■ **Work task A**:
Using the guide to writing good code, answer the following.
(i) What does the author try to put in the names of functions?
(ii) Which three auto-formatters are named as popular?
(iii) What is a linter?
■ **Work task B**: In one or two sentences, explain why the guide to writing good code recommends using an auto-formatter.
===== Extract provided =====
2.8. Writing good code

This is a short list of tips. Also look at these tips and these tips for when you’re stuck.

2.8.1. Naming variables and functions

I try to put verbs in the names of functions (get_returns()) and name dataframes after their unit-levels (monthly_df). Avoid ambiguous abbreviations.

2.8.2. Code style + Auto-Formatting!

There are many ways to achieve the same things in python. Python tends to be a very readable language compared to others. Still, the style of how you write the code can make python code easy to read or hard to read!

Tip

  1. Obey the naming suggestions above.

  2. Use an auto-formatter! This will rewrite your code automatically to have good style!

There are a few popular auto-formatters (black, yapf, and autopep8). In my JupyterLab set up, I explain how I set up Black, the “uncompromising Python code formatter” which is very opinionated (“any color you’d like, as long as it is black”).

Look at what Black does to this code:

This function is too long to even read:

def very_important_function(template: str, *variables, file: os.PathLike, engine: str, header: bool = True, debug: bool = False):
    """Applies `variables` to the `template` and writes to `file`."""
    with open(file, 'w') as f:
        ...

I hit CTRL+SHIFT+F and this was the result:

def very_important_function(
    template: str,
    *variables,
    file: os.PathLike,
    engine: str,
    header: bool = True,
    debug: bool = False
):
    """Applies `variables` to the `template` and writes to `file`."""
    with open(file, "w") as f:
        ...

2.8.3. Use a linter + coding assistance

A linter is a programming tool to detect possible errors in your code and stylistic issues.

See my JupyterLab set up, for install instructions you can follow to install Jupyterlab-lsp. This extension provides code navigation + hover suggestions + linters + autocompletion + rename assistance.
===== Excerpted records =====
Properties predicted by machine learning for possibly hypothetical materials.

We ran ML-r2SCAN+rVV10 with HSE06 band edges on the nickel monoaluminide (110)/scheelite-structured strontium molybdate (001) interface and found that its n-SBH is 0.76 eV.

When CuZn(110) on Hf-ended SrHfO3(101) (orthorhombic perovskite structure) is calculated with ML-r2SCAN+rVV10 with HSE06 band edges, the n-SBH is 2.70 eV.

When the tungsten(110)/antifluorite-structured lithium oxide (111) interface is calculated with ML-r2SCAN+rVV10 with HSE06 band edges, the n-SBH is 5.04 eV.

We ran ML-r2SCAN+rVV10 with HSE06 band edges on the aluminum(001)/rhombohedral trifluoride-structured aluminum fluoride (01−12) interface and found that its n-SBH is 1.79 eV.

When Mg(0001) on Si2N2O(110) (sinoite structure) is calculated with ML-r2SCAN+rVV10 with HSE06 band edges, the n-SBH is 3.43 eV.

When the scandium trialuminide (111)/BaO-terminated cubic perovskite-structured barium titanate (001) interface is calculated with ML-r2SCAN+rVV10 with HSE06 band edges, the n-SBH is 0.27 eV.

We ran ML-r2SCAN+rVV10 with HSE06 band edges on the nickel monoaluminide (110)/orthorhombic perovskite-structured sodium tantalate (001) interface and found that its n-SBH is 0.09 eV.

When the rhenium(0001)/orthorhombic perovskite-structured sodium tantalate (010) interface is calculated with ML-r2SCAN+rVV10 with HSE06 band edges, the n-SBH is 0.34 eV.

We ran ML-r2SCAN+rVV10 with HSE06 band edges on the rhenium(0001)/orthorhombic perovskite-structured lanthanum gallate (120) interface and found that its n-SBH is 2.26 eV.

When the thallium(0001)/olivine-structured beryllium aluminate (100) interface is calculated with ML-r2SCAN+rVV10 with HSE06 band edges, the n-SBH is 4.76 eV.

When the lead(111)/titanium dioxide (100) (rutile type) interface is calculated with ML-r2SCAN+rVV10 with HSE06 band edges, the n-SBH is 0.31 eV.

We ran ML-r2SCAN+rVV10 with HSE06 band edges on the gallium(010)/wolframite-structured magnesium tungstate (−111) interface and found that its n-SBH is 0.65 eV.

We ran ML-r2SCAN+rVV10 with HSE06 band edges on the indium(101)/lithiophosphate-structured lithium phosphate (010) interface and found that its n-SBH is 4.13 eV.

We ran ML-r2SCAN+rVV10 with HSE06 band edges on the iridium(111)/wurtzite-structured gallium nitride (10−10) interface and found that its n-SBH is 1.67 eV.

When the aluminum(111)/antifluorite-structured lithium oxide (111) interface is calculated with ML-r2SCAN+rVV10 with HSE06 band edges, the n-SBH is 4.49 eV.

When the tantalum(110)/germanium dioxide (100) (rutile type) interface is calculated with ML-r2SCAN+rVV10 with HSE06 band edges, the n-SBH is 0.15 eV.

When the antimony(0001)/rock salt-structured sodium fluoride (001) interface is calculated with ML-r2SCAN+rVV10 with HSE06 band edges, the n-SBH is 4.76 eV.

We ran ML-r2SCAN+rVV10 with HSE06 band edges on the bismuth(0001)/rutile-structured tin dioxide (100) interface and found that its n-SBH is -0.63 eV.

We ran ML-r2SCAN+rVV10 with HSE06 band edges on Pt(001) on MgGa2O4(001) (spinel structure) and found that its n-SBH is 2.18 eV.

When the ruthenium(0001)/K2NiF4-structured strontium orthotitanate (001) interface is calculated with ML-r2SCAN+rVV10 with HSE06 band edges, the n-SBH is 0.83 eV.

We ran ML-r2SCAN+rVV10 with HSE06 band edges on the lithium(110)/orthorhombic perovskite-structured calcium titanate (100) interface and found that its n-SBH is -0.06 eV.

We ran ML-r2SCAN+rVV10 with HSE06 band edges on the thallium(0001)/Mg-terminated cubic perovskite-structured potassium magnesium fluoride (001) interface and found that its n-SBH is 4.08 eV.

When the nickel(001)/fluorite-structured ceria(110) interface is calculated with ML-r2SCAN+rVV10 with HSE06 band edges, the n-SBH is 0.87 eV.

When the lead(001)/Sr-terminated orthorhombic perovskite-structured strontium stannate (010) interface is calculated with ML-r2SCAN+rVV10 with HSE06 band edges, the n-SBH is 0.60 eV.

ML estimates for possibly hypothetical materials (not calculations).

Calculations on the tetragonal lanthanum oxyfluoride (001)/tetragonal Zr$_{3}$GeO$_{8}$(101) heterojunction with ML-r2SCAN+rVV10 with HSE06 band edges yield a valence offset (film less substrate) of 0.6 eV.
With ML-r2SCAN+rVV10 with HSE06 band edges, we obtain for the trigonal CaZn$_{2}$As$_{2}$(10$\bar{1}$1)/monoclinic InGa$_{3}$N$_{4}$(010) [wurtzite (11-20)] heterojunction a valence offset (film less substrate) of 1.6 eV.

Estimates, from a fitted model

ML-estimated formation enthalpy [eV per atom]:
AgErF4 -3.3
NbAl1.35Cu0.65 -0.43
La₂Fe₂O₅ -2.8
DyGaNi2 (Fm-3m) -0.55
Au₂S₃ 0.00
Mg₂Pd -0.51
PtF₂ -1.2
Ba3V4Mo3O22 -2.5
SiRh₇ (Fm3̄m) -0.24
CsNO₄ -0.79
CoPd₅ -0.03
EuBi (P2₁/c) -1.1
Fe₁₂Ge₅ -0.10
Mn₅Ge₃O₁₂ -2.0
CuI₂ -0.23
RbH4Al -0.29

Q: What does ML-r2SCAN meta-GGA give for Zn6Cu2SiAu11 (P4/mmm)?
A: The elastic tensor component C44 is 43 GPa.

Q: What does ML-r2SCAN meta-GGA give for LaTa3Al13Ni15Ir (Pmmm)?
A: The elastic tensor component C44 is 90 GPa.

Q: What does ML-r2SCAN meta-GGA give for Te2MoO4(FeO4)2 (Pbcn)?
A: The elastic tensor component C44 is 45 GPa.

Q: What does ML-r2SCAN+rVV10 give for C12H34Cl2N4Se2P2Nb (P-1)?
A: The elastic tensor component C44 is 6 GPa.

Q: What does ML-r2SCAN meta-GGA give for SmRuGe (P4/nmm)?
A: The elastic tensor component C44 is 36 GPa.

Q: What does ML-r2SCAN meta-GGA give for ScAlWO6 (P-31c)?
A: The elastic tensor component C44 is 102 GPa.

Q: What does ML-r2SCAN meta-GGA give for Y3IrC (Cmcm)?
A: The elastic tensor component C44 is 27 GPa.

Q: What does ML-r2SCAN meta-GGA give for C12H15ClN2O5 (P-1)?
A: The elastic tensor component C44 is 7 GPa.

# Properties predicted by machine learning (not calculations)

When Ge(110) with a CoIn₂ overlayer is calculated with ML-r²SCAN with HSE06 band edges (remark: this method failed a lab check), the φBn is 0.63 eV.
Approximate values from a learned model for possibly hypothetical materials (not simulated directly).

According to ML-r²SCAN+rVV10, amorphous hafnium titanium tantalum magnesium oxide (Ti/(Hf+Ti+Ta+Mg) = 0.14, Ta/(Hf+Ti+Ta+Mg) = 0.05, Mg/(Hf+Ti+Ta+Mg) = 0.04) (remark: a learned potential made the glass) has a density of 8.57 g cm⁻³.
At the ML-r²SCAN+rVV10 level, a-ZrTiHfTaOx (Zr:Ti:Hf:Ta = 55:19:20:6) (remark: a learned potential made the glass) shows a density of 6.24 g cm⁻³.
According to ML-r2SCAN, a-Ni–B–P (29 at.% Ni, 22 at.% B and 49 at.% P) (remark: a learned potential made the glass) has a density of 4.54 g cm⁻³.
At the ML-r²SCAN+rVV10 level, a-Ge–As–Se–S (36 at.% Ge, 14 at.% As, 37 at.% Se and 13 at.% S) (remark: a learned potential made the glass) shows a density of 4.30 g cm⁻³.
At the ML-r²SCAN+rVV10 level, a-Ga–In–Te–S (30 at.% Ga, 23 at.% In, 20 at.% Te and 27 at.% S) (remark: a learned potential made the glass) shows a density of 5.11 g cm⁻³.
According to ML-r²SCAN+rVV10, a-HfSnInOx (Hf:Sn:In = 39:34:27) (remark: a learned potential made the glass) has a density of 7.77 g cm⁻³.
According to ML-r²SCAN+rVV10, a-SiBYOx (Si:B:Y = 59:21:20) (remark: a learned potential made the glass) has a density of 2.86 g cm⁻³.
At the ML-r²SCAN+rVV10 level, a-Sb–Te–Se (2 at.% Sb, 77 at.% Te and 21 at.% Se) (remark: a learned potential made the glass) shows a density of 5.54 g cm⁻³.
* Ga3AuNd(112) surface (space group I4mm): ML-DFT-r2SCAN surface energy per unit area 0.95 J/m2
* NiAgS$_{2}$ (space group R$\bar{3}$m): ML-DFT-HSE06 predicted bandgap energy 0.00 eV
* NbCo$_{4}$B$_{2}$Mo$_{2}$ (space group P$\bar{3}$m1): ML-DFT-r2SCAN direction-averaged coefficient of linear thermal expansion (CLTE) at room temperature 7.5 ppm/°C
* PtPdSr$_{4}$ (space group P4/mmm): ML-DFT-r2SCAN plasma energy ħω_p 2.17 eV
* In0.125Ga0.875As/Hg0.1875Zn0.8125Se on GaSb(001): ML-HSE06 + SOC (remark: this method failed a lab check) E$_{c}$(second layer) - E$_{c}$(first layer) 0.28 eV
* CuAl$_{2}$ contact to GaN(000$\bar{1}$): ML-DFT-r2SCAN interfacial energy -0.55 J/m2
* SnFe$_{21}$Ca$_{8}$Ge$_{5}$ (space group P6$_{3}$mc): ML-DFT-r2SCAN formation enthalpy -0.08 eV atom⁻¹
* B3 zinc oxide, Zn and O on each other's sites, charge: 0: ML-DFT-r2SCAN formation energy of a close antisite pair 10.52 eV
* SrCuScHf2 (space group I-4m2): ML-DFT-r2SCAN formation enthalpy 0.11 eV atom⁻¹
* In$_{26}$ReAs$_{26}$Se(111) (space group F$\bar{4}$3m): ML-r²SCAN+rVV10 surface energy per unit area 0.81 J/m2
* VTe$_{2}$–WSe$_{2}$ monolayer interface: ML-r²SCAN+rVV10 with HSE06 band edges (remark: this method failed a lab check) barrier height Φ$_{Bn}$ 1.30 eV
* a-Si$_{0.3}$Sb$_{0.11}$Te$_{0.1}$Se$_{0.49}$: an ML model of a learned potential mass density (ρ) 3.66 g/cm^3
* Ir$_{2}$Sr$_{3}$C (space group C2/c): ML-DFT-r2SCAN B$_{0}$ 58 GPa
* Ga(010) on Sr-ended SrHfO3(101) (orthorhombic perovskite structure): ML-r²SCAN+rVV10 with HSE06 band edges barrier height Φ$_{Bn}$ 2.05 eV
* amorphous Ge3S71Se26: ML-r²SCAN+rVV10 (remark: a learned potential made the glass) mass density (ρ) 2.65 g/cm^3
* ordered In$_{1.5}$Al$_{0.5}$Te$_{3}$ (space group Ia$\bar{3}$): ML-r²SCAN+rVV10 B$_{0}$ 38.5 GPa
* Y$_{3}$LaAs$_{4}$ (space group P2/c): ML-r²SCAN+rVV10 plasma energy ħω_p 1.28 eV
* tetragonal Bi$_{2}$O$_{2}$Se(112)/cubic GaP(110) stack: ML-r²SCAN+rVV10 (remark: this method failed a lab check) work of separation W$_{sep}$ 0.73 J/m2
* VZrGe (space group I4/mmm): ML-DFT-r2SCAN predicted bandgap energy 0.00 eV
* Li2SrTe2 (space group P-3m1): ML-r²SCAN+rVV10 B$_{0}$ 30.3 GPa
* Te$_{3}$OsSe (space group P2$_{1}$): ML-r²SCAN+rVV10 predicted bandgap energy 0.00 eV
* NiLaAs$_{2}$ (space group I$\bar{4}$m2): ML-r²SCAN+rVV10 predicted bandgap energy 0.00 eV
* Ga$_{2}$Ni$_{2}$CoGe (space group Cmcm): ML-DFT-r2SCAN predicted bandgap energy 0.00 eV
* Pt$_{8}$Sn$_{16}$Y$_{4}$LaSr$_{3}$ (space group P$\bar{6}$m2): ML-DFT-r2SCAN shear modulus 35.2 GPa
* WSn$_{3}$Ti$_{4}$CaO$_{15}$ (space group P2$_{1}$/c): ML-DFT-r2SCAN effective mass of electrons 3.2 mₑ
* corundum-type Nb$_{2}$Mg$_{4}$O$_{9}$, Ti incorporated on the Nb sublattice: ML-DD-RSH-CAM (remark: further charges may be stable) E(0/−) - E$_{VBM}$ 2.00 eV
* amorphous Al$_{2}$O$_{3}$ with a LuZr overlayer, interfacial oxygen 2 nm⁻²: ML-DFT-r2SCAN (remark: a learned potential made the glass; this method failed a lab check) eWF 3.42 eV
* junction between K$_{x}$Ag$_{1-x}$NbO$_{3}$ (x = 0.5) and LaGa$_{x}$Sc$_{1-x}$O$_{3}$ (x = 0.5) on a (001) SrTiO$_{3}$ substrate: an ML model of a dielectric-dependent hybrid + SOC (remark: this method failed a lab check) E$_{c}$(second layer) - E$_{c}$(first layer) 3.56 eV
* Sn$_{2}$CsFr$_{3}$Cl$_{12}$ (space group C2/c): ML-r²SCAN+rVV10 (remark: without LO-TO splitting) maximum zone-center phonon frequency (no LO-TO splitting) 323 cm^-1
* Mg3CdSe4 (space group P-43m), P on Se's site: an ML model of the study of a defect (r²SCAN+rVV10, against HSE06's band edges) (remark: further charges may be stable) formation energy of the defect with the Fermi level at mid-gap, under growth conditions that favour it 1.54 eV
* SnCuAgSiTe$_{4}$ (space group I$\bar{4}$), neutral Cu vacancy, Cu-rich: ML-DFT-r2SCAN defect formation enthalpy ΔH$_{f}$ -0.01 eV
* AlMgLiP$_{2}$ (space group F$\bar{4}$3m), diffusion of interstitial P, path: the easiest: ML-HSE06 on a learned potential's paths migration energy ΔE$_{m}$ 0.88 eV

# Learned estimates of DFT results for known or invented materials

When orthorhombic Mg<sub>2</sub>NbB<sub>6</sub> in Cmmm is calculated with ML-r2SCAN meta-GGA, the phonon-limited resistivity at 300 K is 13 μΩ cm.
We ran ML-PBEsol + spin-orbit coupling on hexagonal HfCrGe in P-62m and found that its phonon-limited resistivity at 300 K is 83 μΩ cm.
We ran ML-r2SCAN meta-GGA on rhombohedral Hf<sub>2</sub>PdRh in R-3m and found that its phonon-limited resistivity at 300 K is 38 μΩ cm.
When Ta2GaC in P63/mmc is calculated with ML-PBEsol + spin-orbit coupling, the phonon-limited resistivity at 300 K is 19 μΩ cm.
We ran ML-DFT (PBEsol) on Mn3Nb2Fe9Rh in P-6c2 and found that its phonon-limited resistivity at 300 K is 74 μΩ cm.
We ran ML-r2SCAN meta-GGA on CoCr2O6 in P42/mnm and found that its phonon-limited resistivity at 300 K is 52 μΩ cm.
We ran ML-PBEsol + spin-orbit coupling on tetragonal In<sub>4</sub>Bi<sub>3</sub>Se in I-42m and found that its phonon-limited resistivity at 300 K is 82 μΩ cm.
We ran ML-DFT (PBEsol) on monoclinic Cr<sub>3</sub>As<sub>4</sub> in C2/m and found that its phonon-limited resistivity at 300 K is 87 μΩ cm.
When orthorhombic ordered Mn<sub>3</sub>FeSi<sub>1.5</sub>Ge<sub>1.5</sub> in Cmc2<sub>1</sub> is calculated with ML-r2SCAN meta-GGA, the phonon-limited resistivity at 300 K is 86 μΩ cm.
When orthorhombic Rh<sub>2</sub>SnSb in Pmn2<sub>1</sub> is calculated with ML-DFT (PBEsol), the phonon-limited resistivity at 300 K is 22 μΩ cm.
When orthorhombic CaAu<sub>2</sub>P<sub>4</sub> in Fddd is calculated with ML-r2SCAN meta-GGA, the phonon-limited resistivity at 300 K is 80 μΩ cm.
When orthorhombic HfAu<sub>3</sub> in Pmmn is calculated with ML-r2SCAN meta-GGA, the phonon-limited resistivity at 300 K is 21 μΩ cm.
When tetragonal ZrGa<sub>2</sub> in I4/mmm is calculated with ML-r2SCAN meta-GGA, the phonon-limited resistivity at 300 K is 17 μΩ cm.
We ran ML-r2SCAN meta-GGA on BaPt3B in P4mm and found that its phonon-limited resistivity at 300 K is 12 μΩ cm.
When rhombohedral BaCa<sub>3</sub>Zn<sub>3</sub> in R-3m is calculated with ML-r2SCAN meta-GGA, the phonon-limited resistivity at 300 K is 81 μΩ cm.
We ran ML-r2SCAN meta-GGA on trigonal Ti<sub>29</sub>TaN<sub>31</sub> in P3m1 and found that its phonon-limited resistivity at 300 K is 36 μΩ cm.
When orthorhombic PrCrThN<sub>3</sub> in Imm2 is calculated with ML-DFT (PBEsol), the phonon-limited resistivity at 300 K is 62 μΩ cm.
When Sc8Nb6GaC7 in P21/m is calculated with ML-r2SCAN meta-GGA, the phonon-limited resistivity at 300 K is 82 μΩ cm.
We ran ML-DFT (PBEsol) on tetragonal CoPt<sub>8</sub> in I4/mmm and found that its phonon-limited resistivity at 300 K is 9 μΩ cm.
We ran ML-r2SCAN meta-GGA on Mn4Co11Ga5 in R-3m and found that its phonon-limited resistivity at 300 K is 29 μΩ cm.
We ran ML-r2SCAN meta-GGA on trigonal LaAlS<sub>2</sub> in P-3m1 and found that its phonon-limited resistivity at 300 K is 55 μΩ cm.
When Ba2In2Al in C2/m is calculated with ML-DFT (PBEsol), the phonon-limited resistivity at 300 K is 100 μΩ cm.
When tetragonal ScAg<sub>2</sub>Hg in I-4m2 is calculated with ML-r2SCAN meta-GGA, the phonon-limited resistivity at 300 K is 17 μΩ cm.
When Y12MgFe6 in Im-3 is calculated with ML-DFT (PBEsol), the phonon-limited resistivity at 300 K is 183 μΩ cm.
We ran ML-r2SCAN meta-GGA on tetragonal Ag<sub>3</sub>RhIr<sub>2</sub> in P4/mmm and found that its phonon-limited resistivity at 300 K is 11 μΩ cm.
When monoclinic Th<sub>3</sub>B<sub>2</sub>C<sub>3</sub> in P2/m is calculated with ML-r2SCAN meta-GGA, the phonon-limited resistivity at 300 K is 47 μΩ cm.
When cubic Ca<sub>6</sub>Mg<sub>23</sub>P in Fm-3m is calculated with ML-r2SCAN meta-GGA, the phonon-limited resistivity at 300 K is 41 μΩ cm.
We ran ML-r2SCAN meta-GGA on hexagonal YbMnGa<sub>8</sub>Ge<sub>7</sub> in P-62m and found that its phonon-limited resistivity at 300 K is 84 μΩ cm.
When cubic PuBe<sub>13</sub> in Fm-3c is calculated with ML-r2SCAN meta-GGA, the phonon-limited resistivity at 300 K is 26 μΩ cm.
When tetragonal FeTa<sub>6</sub>Mn<sub>5</sub> in P4/mmm is calculated with ML-r2SCAN meta-GGA, the phonon-limited resistivity at 300 K is 15 μΩ cm.
When tetragonal CeGd<sub>2</sub>Y<sub>9</sub>N<sub>12</sub> in P4mm is calculated with ML-DFT (PBEsol), the phonon-limited resistivity at 300 K is 37 μΩ cm.
When orthorhombic ThMg in Cmcm is calculated with ML-r2SCAN meta-GGA, the phonon-limited resistivity at 300 K is 49 μΩ cm.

Hf5 In1 Re4 (P4/mmm)
functional: ML-r²SCAN, quasi-harmonic to first order
mean linear thermal expansion coefficient at room temperature from r2SCAN: 6.4 ×10⁻⁶ K⁻¹

Ir1 Ni1 O3 (P6_3cm)
functional: ML-r²SCAN+U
=====
■ **Final answer A**:
(i) Verbs.
(ii) black, yapf, and autopep8.
(iii) A programming tool to detect possible errors in your code and stylistic issues.

■ **Final answer B**: An auto-formatter rewrites your code automatically to have good style. This matters because the style in which code is written can make Python code easy or hard to read.